Plain might be the best adjective to describe “Smashed,” a small-scaled modern retelling of “Days of Wine and Roses” in which Mary Elizabeth Winstead gives an effective, affecting performance as an alcoholic second-grade teacher who tries to break the drinking habit without much help from her slacker husband (Aaron Paul). Despite being about adult characters, it has a certain “after school special” vibe. But although it has a tendency to preach, its homespun honesty helps it work.

Winstead plays Kate, who after a binge causes her to embarrass herself in front of her class and lie to her colleagues, explaining the accident by claiming to be pregnant and suffer from morning sickness, decides she needs help. At the encouragement of his vice principal (Nick Offerman), who has an alcohol problem himself and knows the signs, she begins attending AA meetings, quickly bonding with Jenny (Octavia Spencer, who exchanges the volatility she brought to “The Help” for a sweet maternal warmth), who becomes her supportive sponsor.

But while her husband Charlie (Aaron Paul) doesn’t object, he keeps drinking with his buddies and living a layabout life made possible by the fact that his parents are well off and apparently meet the monetary needs his on-again, off-again work as a writer don’t cover. And as Kate becomes more and more insistent about sobriety, he gets increasingly irked by her attitude, and they gradually drift apart.

There’s a naturalness to “Smashed” that serves it well, with Tobias Datum’s unpretentious cinematography setting off Linda Sena’s gritty production design. But the script adds elements that stray into heavy-handedness. Happily, the performances are good enough to overcome most of the rough patches. The conversations between Kate and Jenny sometimes sound like excerpts from an AA manual, but Winstead and Spencer make them feel genuine. The same is true of a sequence in which Kate and Charlie visit her mother, which Winstead, Paul and Mary Kay Place elevate beyond soap opera status. Less successful is the sequence in which Kate must address her students’ questions about her supposed miscarriage, where the problem of casting non-professional children is all too apparent.
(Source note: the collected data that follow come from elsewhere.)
Relaxed structures from a DFT study of these cases:
- MoOF4 adsorbed on a full inhibitor layer of aniline (bound by aniline → C6H6N* + ½ H2; 2.6 per nm²) on bare Mo(110)
- the reaction MoOF4 → MoF4* + O* at a full inhibitor layer of aniline (bound by aniline → C6H6N* + ½ H2; 2.6 per nm²) on bare Mo(110)
- the reaction MoOF4 → MoOF3* + F* at a full inhibitor layer of aniline (bound by aniline → C6H6N* + ½ H2; 2.6 per nm²) on bare Mo(110)
- the reaction [C6H5N]H* + MoOF4 → [C6H5N]MoOF3* + HF at a full inhibitor layer of aniline (bound by aniline → C6H6N* + ½ H2; 2.6 per nm²) on bare Mo(110)
- MoOF4 adsorbed on a full inhibitor layer of aniline (bound by aniline → C6H6N* + ½ H2; 2.6 per nm²), less one molecule per cell, on bare Mo(110)
- the reaction MoOF4 → MoOF3* + F* at a full inhibitor layer of aniline (bound by aniline → C6H6N* + ½ H2; 2.6 per nm²), less one molecule per cell, on bare Mo(110)

They can include metastable forms and reference structures, such as a clean host or a free molecule. Learned potentials proposed many of the starting structures, and made any amorphous part.

A slab (C24F4H24Mo89N4O), relaxed in r2SCAN+rVV10 with the first 44 atoms held:
146
Lattice="12.9631 0 0 -6.1003 11.8623 0 0 0 25" pbc="T T F"
Mo 6.482 0 6
Mo 9.15 0.539 6
Mo 11.819 1.078 6
Mo 1.525 1.618 6
Mo 4.194 2.157 6
Mo 6.863 2.696 6
Mo 9.532 3.235 6
Mo -0.762 3.774 6
Mo 1.906 4.314 6
Mo 4.575 4.853 6
Mo 7.244 5.392 6
Mo -3.05 5.931 6
Mo -0.381 6.47 6
Mo 2.288 7.01 6
Mo 4.957 7.549 6
Mo 7.625 8.088 6
Mo -2.669 8.627 6
Mo 0 9.166 6
Mo 2.669 9.706 6
Mo 5.338 10.245 6
Mo -4.957 10.784 6
Mo -2.288 11.323 6
Mo 0 0 8.223
Mo 2.669 0.539 8.223
Mo 5.338 1.078 8.223
Mo 8.007 1.618 8.223
Mo 10.676 2.157 8.223
Mo 0.381 2.696 8.223
Mo 3.05 3.235 8.223
Mo 5.719 3.774 8.223
Mo 8.388 4.314 8.223
Mo -1.906 4.853 8.223
Mo 0.763 5.392 8.223
Mo 3.431 5.931 8.223
Mo 6.1 6.47 8.223
Mo 8.769 7.01 8.223
Mo -1.525 7.549 8.223
Mo 1.144 8.088 8.223
Mo 3.813 8.627 8.223
Mo 6.482 9.166 8.223
Mo -3.813 9.706 8.223
Mo -1.144 10.245 8.223
Mo 1.525 10.784 8.223
Mo 4.194 11.323 8.223
Mo 11.819 1.074 10.439
Mo 1.503 1.606 10.389
Mo 6.872 2.683 10.444
Mo 4.598 4.857 10.424
Mo 2.303 6.999 10.412
Mo 4.954 7.533 10.377
Mo -2.667 8.604 10.438
Mo 0.001 9.16 10.43
Mo 2.635 9.727 10.44
Mo -4.946 10.792 10.429
Mo -2.305 11.338 10.449
Mo 6.467 0.043 10.451
Mo 9.163 0.536 10.501
Mo 4.178 2.155 10.471
Mo 9.545 3.247 10.468
Mo -0.786 3.793 10.467
Mo 1.911 4.304 10.471
Mo 7.242 5.406 10.466
Mo -3.046 5.964 10.495
Mo -0.363 6.461 10.502
Mo 7.623 8.086 10.474
Mo 5.348 10.244 10.471
Mo 3.934 8.591 12.539
Mo -1.079 10.225 12.515
Mo 2.688 0.556 12.611
Mo 0.472 2.681 12.619
Mo 3.031 3.243 12.566
Mo 5.639 3.752 12.617
Mo 8.442 4.306 12.572
Mo 0.781 5.463 12.632
Mo 3.476 5.93 12.634
Mo 6.15 6.478 12.619
Mo 6.478 9.174 12.576
Mo -3.887 9.702 12.623
Mo 1.55 10.763 12.59
Mo 12.949 0.005 12.655
Mo 7.961 1.682 12.745
Mo 10.72 2.116 12.682
Mo -1.544 7.592 12.748
Mo 1.243 8.075 12.678
Mo 4.107 11.321 12.719
Mo 5.303 1.023 12.788
Mo -1.768 4.833 12.776
Mo 8.784 6.954 12.772
N 7.395 5.798 14.319
N -2.194 11.841 14.33
N 2.665 10.494 14.376
C 7.07 4.386 14.47
C 2.752 9.066 14.535
C -2.446 10.418 14.47
C -0.97 3.037 14.648
C 11.309 0.66 14.667
C 8.135 3.4 14.675
C 1.768 6.793 14.7
C 4.088 8.519 14.711
C -1.355 9.476 14.679
C 12.679 0.221 14.849
C 0.733 1.219 14.768
C 6.451 1.588 14.849
C 10.952 2.054 14.83
C 0.427 2.635 14.768
C 5.4 2.592 14.807
C 5.725 3.991 14.791
N -1.318 4.426 14.826
C 3.096 6.214 14.846
C 4.222 7.074 14.764
C -2.963 7.588 14.828
C 1.591 8.235 14.81
C -4.05 8.557 14.812
C -3.775 9.964 14.791
C 7.818 2.02 14.941
C -1.609 8.079 14.922
H -0.421 9.898 15.036
H 4.462 11.819 15.039
H 1.726 0.967 15.125
H 9.067 3.784 15.07
H 0.967 6.187 15.123
H 5.177 6.706 15.128
H 3.914 0.446 15.239
H 4.433 2.364 15.244
H 1.123 3.311 15.238
H 7.58 6.224 15.23
H 7.96 8.273 15.247
H 4.832 9.138 15.208
H -4.466 10.656 15.242
H 2.486 11.002 15.242
H 6.227 0.637 15.32
H 5.047 4.686 15.261
H -3.139 6.639 15.32
H 10.11 2.33 15.439
H 3.178 5.262 15.358
H 0.793 8.633 15.419
H 6.748 11.173 15.412
H -0.92 7.518 15.537
H 8.489 1.436 15.559
F 2.854 3.476 16.678
Mo -1.215 4.577 16.728
F 0.769 4.811 16.772
H 2.051 3.965 16.864
F 9.95 3.974 17.001
O -1.5 6.156 17.204
F -0.776 3.17 17.892

A slab (C24F3H23Mo89N4O), relaxed in r2SCAN+rVV10 with the first 44 atoms held:
144
Lattice="12.9631 0 0 -6.1003 11.8623 0 0 0 25" pbc="T T F"
Mo 6.482 0 6
Mo 9.15 0.539 6
Mo 11.819 1.078 6
Mo 1.525 1.618 6
Mo 4.194 2.157 6
Mo 6.863 2.696 6
Mo 9.532 3.235 6
Mo -0.762 3.774 6
Mo 1.906 4.314 6
Mo 4.575 4.853 6
Mo 7.244 5.392 6
Mo -3.05 5.931 6
Mo -0.381 6.47 6
Mo 2.288 7.01 6
Mo 4.957 7.549 6
Mo 7.625 8.088 6
Mo -2.669 8.627 6
Mo 0 9.166 6
Mo 2.669 9.706 6
Mo 5.338 10.245 6
Mo -4.957 10.784 6
Mo -2.288 11.323 6
Mo 0 0 8.223
Mo 2.669 0.539 8.223
Mo 5.338 1.078 8.223
Mo 8.007 1.618 8.223
Mo 10.676 2.157 8.223
Mo 0.381 2.696 8.223
Mo 3.05 3.235 8.223
Mo 5.719 3.774 8.223
Mo 8.388 4.314 8.223
Mo -1.906 4.853 8.223
Mo 0.763 5.392 8.223
Mo 3.431 5.931 8.223
Mo 6.1 6.47 8.223
Mo 8.769 7.01 8.223
Mo -1.525 7.549 8.223
Mo 1.144 8.088 8.223
Mo 3.813 8.627 8.223
Mo 6.482 9.166 8.223
Mo -3.813 9.706 8.223
Mo -1.144 10.245 8.223
Mo 1.525 10.784 8.223
Mo 4.194 11.323 8.223
Mo 11.819 1.075 10.439
Mo 1.501 1.606 10.391
Mo 6.872 2.683 10.442
Mo 4.598 4.858 10.422
Mo 2.302 6.999 10.412
Mo 4.953 7.533 10.377
Mo -2.667 8.606 10.436
Mo 0.001 9.16 10.429
Mo 2.635 9.726 10.441
Mo -4.946 10.793 10.431
Mo -2.304 11.339 10.45
Mo 6.468 0.042 10.45
Mo 9.163 0.536 10.501
Mo 4.178 2.155 10.468
Mo 9.545 3.247 10.468
Mo -0.786 3.791 10.469
Mo 1.91 4.304 10.471
Mo 7.241 5.406 10.464
Mo -3.045 5.966 10.494
Mo -0.364 6.46 10.501
Mo 7.623 8.087 10.474
Mo 5.349 10.245 10.472
Mo 3.934 8.589 12.542
Mo -1.079 10.223 12.516
Mo 2.691 0.561 12.61
Mo 0.476 2.687 12.636
Mo 3.031 3.244 12.561
Mo 5.638 3.753 12.615
Mo 8.442 4.305 12.569
Mo 0.778 5.462 12.634
Mo 3.476 5.927 12.635
Mo 6.149 6.48 12.618
Mo 6.478 9.175 12.576
Mo -3.886 9.704 12.62
Mo 1.55 10.762 12.591
Mo 12.946 0.01 12.663
Mo 7.962 1.682 12.745
Mo 10.723 2.116 12.68
Mo -1.545 7.591 12.746
Mo 1.242 8.074 12.677
Mo 4.109 11.317 12.719
Mo 5.305 1.024 12.785
Mo -1.776 4.832 12.775
Mo 8.783 6.955 12.769
N 7.395 5.798 14.318
N -2.187 11.836 14.328
N 2.666 10.488 14.377
C 7.073 4.385 14.469
C 2.751 9.059 14.535
C -2.442 10.414 14.466
C 11.316 0.649 14.666
C -0.984 3.036 14.654
C 8.136 3.398 14.672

But the scenes with Kate’s campus colleagues register. Offerman adds a pleasantly humorous undercurrent to the helpful vice principal, even selling a delicate sequence in which he ineptly expresses a romantic interest in Kate. And Megan Mullaly brings an offbeat likable quality, and a surprising strain of sternness, to their principal. Winstead also sells the inevitable falling-off-the-wagon scene, and she and Paul bring and unaffected, understated quality to a final scene together, in which they play a game of croquet that’s also one of attempted reconciliation.

With this second feature James Ponsoldt—who co-wrote the screenplay with Susan Burke—demonstrates a knack for clean, straightforward storytelling and a sure hand with actors. Despite some obvious touches, this modest, compact tale of alcoholic’s attempt to change her life has a sense of authenticity and carries considerable dramatic power.